Sign-Magnitude Encoding for Efficient VLSI Realization of Decimal Multiplication

Abstract

Decimal $X\times Y$ multiplication is a complex operation, where intermediate partial products (IPPs) are commonly selected from a set of precomputed radix- $10~X$ multiples. Some works require only $[{ 0, 5 }]\times X$ via recoding digits of $Y$ to one-hot representation of signed digits in $ [-5, 5]$ . This reduces the selection logic at the cost of one extra IPP. Two’s complement signed-digit (TCSD) encoding is often used to represent IPPs, where dynamic negation (via one xor per bit of $X$ multiples) is required for the recoded digits of $Y$ in $[-5, -1]$ . In this paper, despite generation of 17 IPPs, for 16-digit operands, we manage to start the partial product reduction (PPR) with 16 IPPs that enhance the VLSI regularity.

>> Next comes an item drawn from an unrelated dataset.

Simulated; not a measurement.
{"formula": "CoSbF5", "space_group": "C2/c", "property": "relaxed structure and formation energy", "method": {"name": "r²SCAN+U (U = 2.3 eV on Co)", "program": "dft", "known_error": "On oxides and halides with a U in our tests, it missed measured formation enthalpies by 0.03 eV per atom and volumes by 1% on average. Its competing phases and elements may have used any of our builds. Put on one zero, their energies agreed within 0.13 meV per atom in nine of ten, but about one magnetic run in fifty ended in another state."}, "notes": ["A learned potential took the relaxation's first steps, and DFT finished it. No distortion of lower symmetry was looked for, except any that an order of spins or orbitals brings, so the crystal may be unstable against one.", "The values with spin–orbit coupling rest on a further run, with no atom moved and the spins started along c. All the others leave it out.", "The hull is built from a list of measured and predicted phases of these elements, in the same method. Most of those were relaxed by a learned potential and then loosely by DFT, which in a few left the potential's cell as it was.", "The energies of the metals with a U, and of O₂, F₂ and Cl₂, each have a shift that is fitted to measured formation enthalpies.", "In our tests on fluorides of Cr and Co, the method favoured the metal's higher valence by about 0.2 eV per metal atom, which bears on the energy above the hull.", "A label such as F1 counts that element's sites, in the structure's order.", "The formation energy is relative to Co's fitted energy, rhombohedral Sb and F₂'s fitted energy.", "Our list of phases has no other structure of this formula, so none was compared.", "In our tests on five chlorides and bromides, the gap in r²SCAN with a U was up to 1.5 eV too narrow. We have tested no fluoride, whose gap may be several eV too narrow.", "r²SCAN+U can choose the wrong magnetic order, or give one to a crystal that really has none."], "caution": "Some of these results are doubtful; see the notes after them.", "values": {"formation_energy_eV_per_atom": -2.372, "energy_above_hull_meV_per_atom": 68, "band_gap_eV": 3.79, "gap_is_direct": false, "least_direct_gap_eV": 3.81, "density_g_per_cm3": 4.89, "volume_Å3_per_atom": 13.39, "magnetic_order": "antiferromagnetic", "kind_of_order_is_decided_in_this_method": true, "net_moment_μB_per_formula_unit": 0.0, "formation_energy_with_spin_orbit_eV_per_atom": -2.365, "band_gap_with_spin_orbit_eV": 3.75, "dimensions_of_bonding": 3, "is_polar": false, "nearest_neighbours_Å": {"Co–F": 1.97, "Sb–F": 1.97}, "neighbours": {"Co": "6 F (2 at 1.97, 2 at 2.05 and 2 at 2.17 Å) [CoF₆ octahedron, uneven bonds, angles 84 to 96°]", "Sb": "6 F (2 at 1.97, 2 at 2.13 and 2 at 2.77 Å) [1 more F at 3.33 Å]", "F1": "2 Co at 1.97 Å (141° apart)", "F2": "1 Sb at 1.97 Å and 1 Co at 2.17 Å (Sb–F–Co 133°)", "F3": "1 Co at 2.05 Å and 2 Sb at 2.13 and 2.77 Å"}, "shortest_distances_of_other_pairs_Å": {"Co–Co": 3.71, "Co–Sb": 3.72, "Sb–Sb": 3.77}, "lowest_mixture_of_other_formulas": [{"formula": "SbF3", "space_group": "Ama2", "share_of_atoms": 0.571, "formation_energy_eV_per_atom": -2.497, "structure_is_from": "the Materials Project"}, {"formula": "CoF2", "space_group": "P4_2/mnm", "share_of_atoms": 0.429, "formation_energy_eV_per_atom": -2.363, "structure_is_from": "the Materials Project"}], "energy_above_that_mixture_meV_per_atom": 68}, "structure": {"cell": {"a": 6.971, "b": 7.317, "c": 7.425, "beta": 98.25}, "sites": [["Co", "4a", 0, 0, 0], ["Sb", "4e", 0, 0.455, 0.25], ["F", "4e", 0, 0.9097, 0.25], ["F", "8f", 0.1166, 0.25, 0.1313], ["F", "8f", 0.2137, 0.4264, 0.4847]], "relaxed_in": "r²SCAN+U (U = 2.3 eV on Co)", "before_relaxation": {"source": "a calculated one from the Alexandria database", "space_group": "C2/c", "cell": {"a": 7.089, "b": 7.632, "c": 7.43, "beta": 98.08}, "sites": [["Co", "4a", 0, 0, 0], ["Sb", "4e", 0, 0.4442, 0.25], ["F", "4e", 0, 0.9091, 0.25], ["F", "8f", 0.1122, 0.2463, 0.126], ["F", "8f", 0.2153, 0.4277, 0.4866]]}}, "notes_on_the_results": {"notes": ["Through its 6 F, Co shares corners with 2 Co (Co–F–Co 141°) and 6 Sb. Through its 6 F, Sb shares edges with 2 Sb, and corners with 6 Co.", "Occupations of the d shells' natural orbitals, out of 1 for each spin, with U = 2.3 eV on Co: Co, majority 1.00 × 3, 0.99 × 2 and minority 1.00 × 2, 0.10, 0.06, 0.03.", "The electrons with a U may settle in several states, and this is the lowest that a search found in this cell.", "The least direct gap lies at the zone-boundary point k = (0.5, 0.5, 0). Here k is in the reciprocal axes of the conventional cell."]}, "run_times": {"relaxation_and_ground_state": ["The learned potential PET-OMat, first guess at the structure, which DFT may not use (14 atoms): 11 s on 4 vCPUs (AMD EPYC).", "r²SCAN+U single point, 9 runs (14 atoms): from 6 s (48 k-points, light settings) to 22 s (45 k-points, spin-polarised) on 4 vCPUs (AMD EPYC), summing to 2.4 min.", "r²SCAN+U single point, 11 runs (spin-polarised): from 10 s (28 atoms, 24 k-points, light settings) to 35 s (14 atoms, 225 k-points) on 16 vCPUs (AMD EPYC), summing to 3.1 min.", "r²SCAN+U search for the lowest filling of the orbitals, 2 runs (14 atoms, 16 k-points, spin-polarised, light settings): 19 s to 4.8 min each on 4 vCPUs (AMD EPYC).", "r²SCAN+U relaxation (14 atoms, 45 k-points, spin-polarised, 8 steps): 17 s on 16 vCPUs (AMD EPYC).", "r²SCAN+U single point with band energies, 2 runs (14 atoms, 225 k-points, spin-polarised): 20 s (bands at 14 k-points) and 36 s (bands at 150 k-points) on 16 vCPUs (AMD EPYC).", "r²SCAN+U single point with band energies (14 atoms, 36 k-points, bands at 12 k-points, spin-polarised): 17 s on 4 vCPUs (AMD EPYC).", "r²SCAN+U+SOC single point with band energies (14 atoms, 36 k-points, bands at 12 k-points): 62 s on 16 vCPUs (AMD EPYC).", "Together these used 2.0 vCPU-hours."]}}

Moreover, we save 75% of negating xors via representing precomputed multiples by sign-magnitude signed-digit (SMSD) encoding. For the first-level PPR, we devise an efficient adder, with two SMSD input numbers, whose sum is represented with TCSD encoding. Thereafter, multilevel TCSD 2:1 reduction leads to two TCSD accumulated partial products, which collectively undergo a special early initiated conversion scheme to get at the final binary-coded decimal product. As such, a VLSI implementation of $16\times 16$ -digit parallel decimal multiplier is synthesized, where evaluations show some performance improvement over previous relevant designs.